• What you have to do
The material below holds a span beginning at the line with "DFT-r2SCAN run on ZrTa2B4" and ending at the line with "DFT-r2SCAN run on V5MoRu2". Quote that span exactly, both ends included, and only that span.

• Source information
--
First-principles data

DFT-r2SCAN run on YPd5Si2 (Immm) finished: reflectance (450 nm) = 52 %, reflectance (550 nm) = 60 %, reflectance (633 nm) = 61 %, reflectance (650 nm) = 61 %
DFT-r2SCAN run on ScTi3Co4 (P4/mmm) finished: reflectance (450 nm) = 55 %, reflectance (550 nm) = 50 %, reflectance (633 nm) = 48 %, reflectance (650 nm) = 48 %
DFT-r2SCAN run on AlB2-type ytterbium disilicide finished: reflectance (450 nm) = 55 %, reflectance (550 nm) = 70 %, reflectance (633 nm) = 73 %, reflectance (650 nm) = 71 %
r²SCAN+rVV10 run on SnSbAs (Imm2) finished: reflectance (450 nm) = 73 %, reflectance (550 nm) = 72 %, reflectance (633 nm) = 73 %, reflectance (650 nm) = 73 %
DFT-r2SCAN run on Sc3AlN (Cmmm) finished: reflectance (450 nm) = 49 %, reflectance (550 nm) = 48 %, reflectance (633 nm) = 46 %, reflectance (650 nm) = 46 %
DFT-r2SCAN run on Sc2NiPt (Amm2) finished: reflectance (450 nm) = 50 %, reflectance (550 nm) = 56 %, reflectance (633 nm) = 56 %, reflectance (650 nm) = 56 %
DFT-r2SCAN run on Sr2CuGa7 (P-4m2) finished: reflectance (450 nm) = 57 %, reflectance (550 nm) = 60 %, reflectance (633 nm) = 56 %, reflectance (650 nm) = 56 %
r²SCAN+rVV10 run on HgSb2 (Cmcm) finished: reflectance (450 nm) = 75 %, reflectance (550 nm) = 75 %, reflectance (633 nm) = 72 %, reflectance (650 nm) = 71 %
r²SCAN+rVV10 run on SrZn3Sb3 (R-3) finished: reflectance (450 nm) = 41 %, reflectance (550 nm) = 31 %, reflectance (633 nm) = 28 %, reflectance (650 nm) = 28 %
DFT-r2SCAN run on MgNi4Sn6 (I-42m) finished: reflectance (450 nm) = 52 %, reflectance (550 nm) = 55 %, reflectance (633 nm) = 54 %, reflectance (650 nm) = 54 %
DFT-r2SCAN run on Sr3Pd4Ge2 (C2/m) finished: reflectance (450 nm) = 43 %, reflectance (550 nm) = 49 %, reflectance (633 nm) = 51 %, reflectance (650 nm) = 51 %
DFT-r2SCAN run on ZrPd5In4 (P4/mmm) finished: reflectance (450 nm) = 43 %, reflectance (550 nm) = 50 %, reflectance (633 nm) = 60 %, reflectance (650 nm) = 61 %
DFT-r2SCAN run on V2FeCo9 (P4/mmm) finished: reflectance (450 nm) = 61 %, reflectance (550 nm) = 63 %, reflectance (633 nm) = 68 %, reflectance (650 nm) = 68 %
DFT-r2SCAN run on LiTaIr2 (Fm-3m) finished: reflectance (450 nm) = 37 %, reflectance (550 nm) = 51 %, reflectance (633 nm) = 63 %, reflectance (650 nm) = 64 %
DFT-r2SCAN run on TiFe3C (Pm-3m) finished: reflectance (450 nm) = 55 %, reflectance (550 nm) = 53 %, reflectance (633 nm) = 53 %, reflectance (650 nm) = 54 %
DFT-r2SCAN run on EuIr2Si2 (I4/mmm) finished: reflectance (450 nm) = 39 %, reflectance (550 nm) = 43 %, reflectance (633 nm) = 48 %, reflectance (650 nm) = 50 %
DFT-r2SCAN run on Ba2SrRuO6 (Fm-3m) finished: reflectance (450 nm) = 30 %, reflectance (550 nm) = 21 %, reflectance (633 nm) = 22 %, reflectance (650 nm) = 22 %
DFT-r2SCAN run on Y2Pd6Sb3 (P-62m) finished: reflectance (450 nm) = 48 %, reflectance (550 nm) = 54 %, reflectance (633 nm) = 55 %, reflectance (650 nm) = 56 %
r²SCAN+rVV10 run on Y3Se4 (C2/m) finished: reflectance (450 nm) = 21 %, reflectance (550 nm) = 15 %, reflectance (633 nm) = 11 %, reflectance (650 nm) = 11 %
DFT-r2SCAN run on Y2Pt4Al3Ge (P-4m2) finished: reflectance (450 nm) = 46 %, reflectance (550 nm) = 50 %, reflectance (633 nm) = 58 %, reflectance (650 nm) = 60 %
DFT-r2SCAN run on Sr2IrPtSn4 (Amm2) finished: reflectance (450 nm) = 43 %, reflectance (550 nm) = 45 %, reflectance (633 nm) = 44 %, reflectance (650 nm) = 44 %
DFT-r2SCAN run on SrTaGe3 (P63/mmc) finished: reflectance (450 nm) = 49 %, reflectance (550 nm) = 52 %, reflectance (633 nm) = 53 %, reflectance (650 nm) = 53 %
DFT-r2SCAN run on ZrTiMoRh (P4mm) finished: reflectance (450 nm) = 52 %, reflectance (550 nm) = 60 %, reflectance (633 nm) = 59 %, reflectance (650 nm) = 59 %
r²SCAN+U run on CuAsTeO6 (P-31c) finished: reflectance (450 nm) = 13 %, reflectance (550 nm) = 13 %, reflectance (633 nm) = 16 %, reflectance (650 nm) = 16 %
r²SCAN+rVV10 run on SrAs2 (P21/m) finished: reflectance (450 nm) = 36 %, reflectance (550 nm) = 35 %, reflectance (633 nm) = 38 %, reflectance (650 nm) = 39 %
r²SCAN+rVV10 run on SrLa4Te5 (I4/mmm) finished: reflectance (450 nm) = 14 %, reflectance (550 nm) = 12 %, reflectance (633 nm) = 23 %, reflectance (650 nm) = 23 %
DFT-r2SCAN run on Pd6PtGe2 (R-3m) finished: reflectance (450 nm) = 56 %, reflectance (550 nm) = 59 %, reflectance (633 nm) = 63 %, reflectance (650 nm) = 63 %
DFT-r2SCAN run on ZrTa2B4 (Immm) finished: reflectance (450 nm) = 46 %, reflectance (550 nm) = 52 %, reflectance (633 nm) = 53 %, reflectance (650 nm) = 53 %
r²SCAN+rVV10 run on La6GeAs3Cl2 (C2/m) finished: reflectance (450 nm) = 30 %, reflectance (550 nm) = 24 %, reflectance (633 nm) = 25 %, reflectance (650 nm) = 25 %
DFT-r2SCAN run on Ir2MoSi (P4/mmm) finished: reflectance (450 nm) = 58 %, reflectance (550 nm) = 53 %, reflectance (633 nm) = 51 %, reflectance (650 nm) = 51 %
DFT-r2SCAN run on Ca3Ag2AuIn3 (P-62m) finished: reflectance (450 nm) = 56 %, reflectance (550 nm) = 65 %, reflectance (633 nm) = 65 %, reflectance (650 nm) = 64 %
DFT-r2SCAN run on V5MoRu2 (I4/mmm) finished: reflectance (450 nm) = 59 %, reflectance (550 nm) = 60 %, reflectance (633 nm) = 64 %, reflectance (650 nm) = 64 %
clean (0001) surface of ruthenium, reaction PC4H11O3* + PC4H10O3* → P2C8H19O5* + H2O* at a full inhibitor layer of butylphosphonic acid (bound by BuPO3H2 → PC4H10O3* + ½ H2; 5.7 per nm²), 1.57 nm² cell by transition-state theory on rev-vdW-DF2//r²SCAN+rVV10 (remark: r2SCAN+rVV10 missed its lab check on layers' densities and losses; a lower path may exist; other bonds change too) → k_B T² d ln k_fwd/dT at 250 °C 1.54 eV, log10 of the forward rate coefficient in s⁻¹ at 250 °C -1.4, log10 of the one-way (forward) rate per site in s⁻¹ at 250 °C, with no reverse reaction -1.4
CCCCC* dissociation into CCCC* and C* on the Si-terminated Mo3Si(110) surface by RPBE//rev-vdW-DF2 (remark: the barrier may be far too high, as the path may not begin at the reactant's lowest pose) → activation barrier relative to the adsorbed reactant 1.39 eV
clean (111) surface of platinum, reaction MoCl5 → MoCl4* + Cl* at a full inhibitor layer of acetic acid (bound by AcOH → C2H3O2* + ½ H2; 7.2 per nm²), less one molecule per cell,, 1.67 nm² cell by r²SCAN+rVV10 (remark: the inhibitors move aside, over an unknown barrier) → q_Bader of the reacting Pt atom at the transition state 0.17 e, q_Bader of the reacting Mo atom at the transition state 2.06 e, q_Bader of the reacting Cl atom at the transition state -0.37 e
Sn4P3 (tetratin triphosphide) (R-3m), r2SCAN structure by PBEsol → specific Sharvin conductance, (0001) plane 0.288 ×10¹⁵ S/m², specific Sharvin conductance, (10-10) plane 0.428 ×10¹⁵ S/m², specific Sharvin conductance, (11-20) plane 0.439 ×10¹⁵ S/m², specific Sharvin conductance, (10-11) plane 0.425 ×10¹⁵ S/m²
InGaZnO4 (IGZO) (P2/m), Mn-for-Ga substitution (MnGa), Ga and Zn ordered in rows, charge +2, spin 1, about Cs symmetry, nucleus: O with 1 Mn at 1.73 Å, 1 Ga at 2.04 Å and 1 Zn at 2.14 Å, 1.73 Å from the atom with the most spin, mean of 2 alike by HSE06 → isotropic hyperfine parameter a for ¹⁷O -4.29 MHz, oxygen-17 anisotropic hyperfine constant b, defined by A∥ = a + 2b -10.2 MHz, eQV_zz/h at the ¹⁷O nucleus 7.29 MHz, EFG asymmetry parameter η 0.65, spin density integrated over the atom's Voronoi cell -0.003 electrons, PAW-sphere p spin population of the atom -0.015 electrons
ScZn2 (P63/mmc), r2SCAN structure by LAK + Boltzmann transport with a constant mean free path (remark: not checked against measurements) → Δρ_⊥/ρ_0 (orbital, averaged over three axes, Bλ = 100 T·nm) 4.4 %, Δρ_⊥/ρ_0 (orbital, averaged over three axes, Bλ = 1000 T·nm) 76 %, relative resistivity change from orbital motion in a longitudinal magnetic field, averaged over three axes at Bℓ = 100 T nm 2.3 %, relative resistivity change from orbital motion in a longitudinal magnetic field, averaged over three axes at Bℓ = 1000 T nm 31 %
(-111)-oriented monoclinic HfO2 after surface hydroxylation (2.3 × 10¹⁴ terminal and 2.3 × 10¹⁴ bridging OH groups/cm²), Hf atom (in HfI2; bonded to 2 I, and to 3 O of the surface) of the adsorbed product of the step O-H* + O-HfI3* → (O)2HfI2* + HI (earlier: HfI4 binds at O-H and loses I as HI), coverage 0.76 per nm² by r²SCAN ΔSCF on r²SCAN+rVV10 geometries (remark: not checked against measurements; the product may have lower forms; less sure for a transition metal in a compound) → ΔBE(Hf 4f7/2) vs. gas-phase HfI4 (reference Hf bonded to 4 I) -2.22 eV, Hf 4f7/2 CLS in the initial-state approximation, relative to Hf bonded to 4 I in an isolated HfI4 molecule -1.77 eV, final-state relaxation contribution to the Hf 4f7/2 chemical shift from hafnium bonded to 4 iodine atoms in the free HfI4 molecule -0.45 eV
gas-phase dissociative electron attachment e⁻ + MeOCH2CH2OMe → CH3OCH2CH2O + CH3⁻, parent molecule: 1,2-dimethoxyethane by PBE0-D3(BJ)//ωB97X-D3(BJ) (remark: not checked against measurements) → E_th (thermochemical, 0 K) 3.40 eV
substitutional S on Al sites at the RuAl(110)/3C-SiC(111) interface (Si-terminated SiC), one solute atom per 1.64 nm², matched at 13:20 surface cells, rotated by 16.1°, SiC strained by 0.8% and -1.3% by RPBE (remark: the same calculation in r2SCAN missed its lab check; an idealized interface, with no sites tried inside the SiC) → free-surface minus interface segregation energy per solute atom (Rice-Wang, negative = embrittling), with the solute on the RuAl fracture surface -0.46 eV
clean RuAl(110), surface Ru atom (bonded to 6 Al and 4 Ru, and to S of the adsorbate; 0.1 Å above the adsorbate-free surface's top heavy atom; one of 2 alike) beside intact adsorbed MeSH, coverage 1.00 per nm² by r²SCAN on r²SCAN+rVV10 geometries (remark: at best metastable, as a reacted form is lower) → Bader effective charge of ruthenium in the ground state -1.53 e, atoms-in-molecules (AIM) charge on Ru with the core vacancy present and its charge counted -1.41 e
amorphous In-Zn mixed oxide with a molar In-to-Zn ratio of 1:3, Zn atom (bonded to 4 O; 3.71 Å from the defect) at interstitial H (charge -1; as a hydroxyl; nearest metals Zn at 2.2 Å, Zn at 2.4 Å, Zn at 2.4 Å, Zn at 2.4 Å and Zn at 2.4 Å) by HSE06 on r²SCAN geometries (remark: such values missed their lab check; a learned potential made the glass; it may ionize in a larger cell; metals trap two of the electrons, and in HSE06 such forms are almost never as stable as charge +1) → ⁶⁷Zn NMR quadrupolar coupling parameter C_Q 14.0 MHz
Ce-substituted Pbca ZrO2 (antipolar orthorhombic), Ce/(all cations) = 9.38%, stress-free, one quasi-random Zr29Ce3O64 cell by r²SCAN+rVV10 → smallest of the three pseudocubic lattice parameters 5.075 Å, intermediate pseudo-cubic cell parameter 5.125 Å, longest edge of the pseudocubic cell 5.284 Å
pristine molybdenum (110) substrate, surface Mo atom (bonded to 10 Mo, and to N of the adsorbate; 0.1 Å above the adsorbate-free surface's top heavy atom; one of 2 alike) beside intact adsorbed N2H4, coverage 0.89 per nm² by PBEsol ΔSCF on r²SCAN+rVV10 geometries → E_B(Mo 3d5/2) (E_F = 0, calibrated to one experimental line) 227.77 eV, E_B(Mo 3d5/2) − E_B(substrate Mo 3d5/2) -0.13 eV
interstitial O in amorphous In-Ga-Zn oxide (In:Ga:Zn = 2:1:2), charge -1, with O bonded to Zn at 1.98 Å, In at 2.11 Å, In at 2.12 Å, Zn at 2.13 Å by r2SCAN (remark: a learned potential made the glass) → Bader charge q_Bader of that O -1.28 e
gaseous MoCp2(NH2)2⁻, doublet, anion of: diamidobis(cyclopentadienyl)molybdenum by B2GP-PLYP-D3(BJ)//ωB97X-D3(BJ) (remark: a ground state's spin is unsure) → ΔE_el(doublet → quartet) 0.26 eV
gas-phase dissociative electron attachment e⁻ + ZrPhCl3 → ZrPhCl2⁻ + Cl by ωB97M-V//ωB97X-D3(BJ) (remark: not checked against measurements; a ground state's spin is unsure) → E_th (thermochemical, 0 K) 3.79 eV
GaSb (gallium antimonide) (F-43m), (111) intrinsic stacking fault, under 2% compressive biaxial strain in the plane by HSE06 on r²SCAN geometries (remark: not checked against measurements) → planar fault energy 33.6 mJ/m²
gaseous Rh(C5Me5)(CO)2, name: dicarbonyl(pentamethylcyclopentadienyl)rhodium by ωB97X-D3(BJ) → smallest rhodium–carbon internuclear separation (central atom to ligand) 1.867 Å, max. central atom-ligand distance d(Rh-C) 2.280 Å, bond angle ∠(C–Rh–C) 92 deg, C-Rh-C5Me5 angle 134 degrees
wurtzite gallium(III) nitride (P6_3mc), Ge-for-Ga substitution (GeGa), charge +1, no free-carrier scattering, 1e20 defects/cm³, averaged over directions by r²SCAN + T-matrix and Boltzmann transport (remark: this method missed its lab check on dopants that give free carriers; the defect's scattering is probably a little low) → phononic thermal conductivity k_ph at 200 K 350 W/(m K), phononic thermal conductivity k_ph at 400 K 153 W/(m K), phononic thermal conductivity k_ph at 600 K 98.5 W/(m K)
wurtzite AlN with 8.33% La on the cation sublattice, (0001) film at -3% biaxial strain, one quasi-random Al44La4N48 cell, single domain by LDA (remark: not checked against measurements) → piezoelectric coefficient e33 1.17 C/m², piezoelectric coefficient e31 -0.75 C/m², piezoelectric coefficient e15 -0.73 C/m², e31,eff of a substrate-clamped thin film -1.13 C/m²
isolated slab with 12 metal-atom layers built from bulk ferroelectric Pca21 Hf0.5Zr0.5O2 in the (011) orientation, polar axis c, Hf and Zr in alternate planes, bare, faces named by its polarization as cut by r²SCAN on r²SCAN+rVV10 geometries (remark: not checked against measurements) → energy of the parent bulk crystal relative to the bulk monoclinic (P21/c) phase 54.6 meV per cation
ZrO2 (polar orthorhombic Pca2₁) doped with Er on 6.25% of the cation sublattice and charge-balanced by vacancies on 1.56% of O sites, (111) film at -2% biaxial strain, one quasi-random Zr30Er2O63 cell by r²SCAN+rVV10 → density ρ 6.318 g cm⁻³, effective frequency of the polar phonons 308 cm^-1
W_Se in free-standing monolayer 2H-WSe2 under 4% biaxial tensile strain by HSE06 (remark: such values missed their lab check) → transition level ε(+2/+1) measured from the VBM -0.45 eV, transition level ε(+2/+1) measured down from the CBM 1.94 eV, ε(+2/+1) vs. vacuum -6.04 eV, transition level ε(+1/0) measured from the VBM 0.29 eV, transition level ε(+1/0) measured down from the CBM 1.20 eV, ε(+1/0) vs. vacuum -5.30 eV
InAs (F-43m) with Te on 3.12% of the As sites (5.6×10²⁰ cm⁻³), periodic array of neutral dopants, at the undoped r2SCAN+rVV10 lattice, no spin-orbit coupling by TASK on r²SCAN geometries (remark: the same calculation in HSE06 missed its lab check; the sampled k-points may miss some valleys) → Fermi level relative to the valence band maximum 1.918 eV, upward shift of the absorption onset energy 1.389 eV, conduction-electron optical mass m_opt 0.264 m_0, bare free-carrier plasmon energy 1.70 eV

Calculated properties

Compound  Symmetry  Method  Rare-earth valence (Hubbard-I)  ΔCT (occupied bands → 4f states) [eV]
YbVO4  I41/a  the Hubbard-I limit (on PBEsol, with multiplets scaled to measurement)  3  3.9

DFT results

compound	system	theory	remark	mixing enthalpy ΔH$_{mix}$ with respect to W$_2$Se$_3$Te and Mo$_2$Se$_3$Te in the same 2D structure [meV atom⁻¹]
WMoSe$_3$Te	sheet	MACE-MPA-0 (machine-learned potential)	-	2.954
Mo3WSe6Te2	sheet	PBE	doubtful: it includes the strain energy of another functional's geometry	-2.540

First-principles data

## cubic LiHfPtGa [F-43m, #216]
DFT-PBEsol results
hole mass (harmonic mean over directions): 0.630 m_e
shear modulus (Hill average): 73.73 GPa
Young's modulus (Hill average): 190.1 GPa
elastic constant C11: 202.8 GPa
elastic constant C12: 124.0 GPa

## trigonal MgCd5S2Te4 [P3m1, #156]
DFT-HSE06 results
formation energy: -0.69 eV/atom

Calculated properties

## Cu2CoSnSe4 (I-42m)
r2SCAN+rVV10 results
largest on-site spin moment: 2.292 μ_B

## orthorhombic GdSeO₃Cl (No. 62)
rMS-RPBEl results
largest on-site spin moment: 6.812 μ_B

## CrPS3Te, sheet
PBEsol results
largest on-site spin moment: 2.677 μ_B

## La4Ni3O8 (Fmmm), Cl substituting for O (site 1 of 3), 1 in 16
HISS results
largest on-site spin moment: 0.911 μ_B

## MgMn2O8, W substituting for Mn in a sheet, 1 in 6
r2SCAN+rVV10 results
remark: doubtful: the run may have ended in a false, metastable or unconverged electronic or spin state
largest on-site spin moment: 0.436 μ_B

## EuH2 (Pnma), (010) surface, 7.3 Å film
HSE06 results
largest on-site spin moment: 6.727 μ_B

## tetragonal Mg₃Sc₄Rh (No. 123)
MS0 results
remark: doubtful: a missing or small moment may come from starting with too little spin, or none
largest on-site spin moment: 0.000 μ_B

## monoclinic Mn₂CoS₃O₃ (No. 8)
r2SCAN+rVV10 results
largest on-site spin moment: 2.748 μ_B
mixing enthalpy with respect to C2/m Mn₂CoO₆ and C2/m Mn₂CoS₆: 126.0 meV per atom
--
• Answer box
DFT-r2SCAN run on ZrTa2B4 (Immm) finished: reflectance (450 nm) = 46 %, reflectance (550 nm) = 52 %, reflectance (633 nm) = 53 %, reflectance (650 nm) = 53 %
r²SCAN+rVV10 run on La6GeAs3Cl2 (C2/m) finished: reflectance (450 nm) = 30 %, reflectance (550 nm) = 24 %, reflectance (633 nm) = 25 %, reflectance (650 nm) = 25 %
DFT-r2SCAN run on Ir2MoSi (P4/mmm) finished: reflectance (450 nm) = 58 %, reflectance (550 nm) = 53 %, reflectance (633 nm) = 51 %, reflectance (650 nm) = 51 %
DFT-r2SCAN run on Ca3Ag2AuIn3 (P-62m) finished: reflectance (450 nm) = 56 %, reflectance (550 nm) = 65 %, reflectance (633 nm) = 65 %, reflectance (650 nm) = 64 %
DFT-r2SCAN run on V5MoRu2 (I4/mmm) finished: reflectance (450 nm) = 59 %, reflectance (550 nm) = 60 %, reflectance (633 nm) = 64 %, reflectance (650 nm) = 64 %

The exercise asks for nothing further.